I am porting a large CFD code from a Cray X1-E to a Linux cluster that features the PGF95 compiler (version 13.9-0). The code runs very fast on the Cray with all of the major loops readily vectorizing and using OpenMP.
On the Linux cluster, the PGF95 compiler consistently refuses to vectorize any of these major loops. There are no data dependencies, no recursions, nothing (that I can see) to prevent vectorization of the loops. Indeed they vectorize readily on the Cray systems. I have tried every combination of command-line options and directives that I know, but still no-go.
The only clue I get from the compiler is the rather obtuse message:
“Loop not vectorized: may not be beneficial”
That is not very helpful, since I know the loops will vectorize and I know that vectorization is key to the speed of the code. Ironically it does vectorize a number of small, innocuous loops that have little do to with the overall performance of the code.
Question: Is there someway to override the compiler either by directive or command-line option to tell the compiler “Vectorize these loops regardless!”

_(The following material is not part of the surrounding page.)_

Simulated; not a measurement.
{"material": "PdPb₂ on AlGaAs₂(110)", "family": "metallic compounds on III–V and II–VI semiconductors", "design": {"semiconductor": "AlGaAs2", "face": "(110)", "contact": "PdPb2"}, "name": "PdPb₂ on AlGaAs₂(110)", "semiconductor": "AlGaAs2", "semiconductor_face": "(110)", "contact": "PdPb2", "contact_structure": "relaxed from COD 1524520", "contact_space_group": "I4/mcm", "spin": "none, so any magnetic order is left out", "terminating_element": null, "segregated_element": null, "method": "Periodic cells of alternating semiconductor and contact, each with two interfaces and its own orientation of the contact, which takes the strain. The learned potential PET-MAD chose each cell's endings and arrangement. Our DFT code then relaxed all but the semiconductor's middle in r²SCAN (PAW, 480 eV). A barrier joins r²SCAN's Fermi level to the bulk's HSE06 band edges through the electrostatic potential in that middle, with spin–orbit coupling in the valence edge. It and the interface energy are means of the cell's two interfaces. The interface energy is against the bulk semiconductor and the strained contact, whose strain energy is the learned potential's, at the chemical potentials given, which are in the middle of any range that is left free, and against the pure element for any added atoms. That with no reservoir has each cell at the potentials that favour it least, of those that the two crystals allow with the difference between the two mixed elements held as given. A relaxation has settled once its forces are under 0.12 eV/Å and the next step promises under 0.03 eV, or once they are under 0.35 eV/Å and two steps have gained under 0.03 eV.", "check_against_measurements": {"summary": "This method failed its comparison with measurements on such contacts. Against 47 published barriers of cleanly laid contacts on III–V crystals, nearly all pure metals and two on an antimony-covered face, it was 0.30 eV off (root mean square), and 0.19 eV too low on average. The difference between two contacts on one crystal was 0.22 eV off, which is worse than the 0.17 eV of predicting none, though the difference between two semiconductors under one metal did beat that. These compounds, the ordered alloys and interface energies are unchecked. So these values are this method's, and aren't known to be a real contact's.", "properties": {}}, "notes": ["arsenic's chemical potential is against its layers as r²SCAN relaxed them, which lie much further apart than in grey arsenic", "every interface is clean and at 0 K; the search lets the outer 3 to 4 Å of each crystal mix, which for a reactive metal can take up most or all of the contact, as that may be only 11 Å thick", "the search is short and can miss the lowest arrangement, and the barriers have no image lowering or band bending", "the k-mesh is shifted to leave out the zone's centre, so states at a band's very edge aren't sampled; a negative barrier means that the Fermi level lies in the band, and its size is rough", "VASP supplied the band edges' small steps from the k-mesh to the true extrema, and the spin–orbit shift", "the two mixed elements' chemical potentials differ as the energies of formation of AlAs and GaAs do, or as nearly as the contact allows", "AlGaAs₂ is an ordered crystal, which stands for the alloy with equal parts", "a parent compound's calculated gap is 0.2 to 0.4 eV too narrow, so this crystal's is probably narrower than the real alloy's"], "electron_barrier_eV": 0.96, "hole_barrier_eV": 0.78, "hse06_band_gap_eV": 1.74, "interface_energy_J_per_m2": 0.7, "interface_energy_with_no_reservoir_J_per_m2": 0.79, "values_are": "means over the cells", "cells_without_a_result": 0, "barrier_standard_error_eV": 0.07, "barrier_standard_error_is": "from the 0.14 eV by which such a contact's cells usually scatter", "chemical_potentials_against_the_elements_eV": {"Al": -0.79, "Ga": -0.45, "As": -0.45, "Pd": -0.33, "Pb": -0.17}, "cells": [{"contact_face": "(112)", "contact_strains_percent": [2.4, -0.9], "area_angstrom2": 113.8, "formula": "Al35As75Ga40Pb45Pd25", "electron_barrier_eV": 0.9, "hole_barrier_eV": 0.84, "interface_energy_J_per_m2": 0.71, "k_mesh": [6, 2, 1], "largest_force_eV_per_angstrom": 0.09, "relaxation_settled": true, "thickest_mixed_layer_angstrom": 0.0, "contact_atoms": 70, "contact_atoms_over_3.6_angstrom_from_the_semiconductors": 48, "structure_from_the_learned_potential": {"lattice_angstrom": [[0.0, 5.667, 0.0], [-20.073, 0.0, 0.0], [8.632, -1.415, 44.936]], "species": ["Pb", "Pd", "Pb", "Pd", "Pb", "Pd", "Pd", "Pb", "Pb", "Pb", "Pb", "Pb", "Pd", "Pd", "Pd", "Pb", "Pd", "Pb", "Pb", "Pb", "As", "As", "As", "Ga", "As", "Ga", "As", "Ga", "Ga", "Ga", "Al", "As", "Al", "Al", "Al", "As", "Al", "As", "As", "As", "As", "As", "As", "As", "As", "Ga", "Ga", "Ga", "Ga", "Ga", "Al", "Al", "Al", "Al", "Al", "As", "As", "As", "As", "As", "Ga", "As", "Ga", "As", "Ga", "As", "Ga", "As", "Ga", "As", "Al", "Al", "Al", "Al", "Al", "As", "As", "As", "As", "As", "Ga", "As", "Ga", "As", "Ga", "As", "Ga", "As", "Ga",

Here is a typical snippet of code for which I get “may not be beneficial” message:
c$omp do private(gamm1,i,n,rkdtv) do i=1,ncell gamm1 = gam(i)-one rkdtv = -rk*dtl(i)/vol(i) cpgi$ unroll = c:5 do n=1,5 dw(n,i) = rkdtv * dw(n,i) w(n,i) = wo(n,i) + dw(n,i) end do w(6,i) = gamm1*(w(5,i)-half*(sqr(w(2,i))+sqr(w(3,i)) 1 +sqr(w(4,i))) / w(1,i)) end do
ncell > 1000000
Same result whether using OpenMP or not.
Any suggestions/recommendations would be most welcome. Thanks!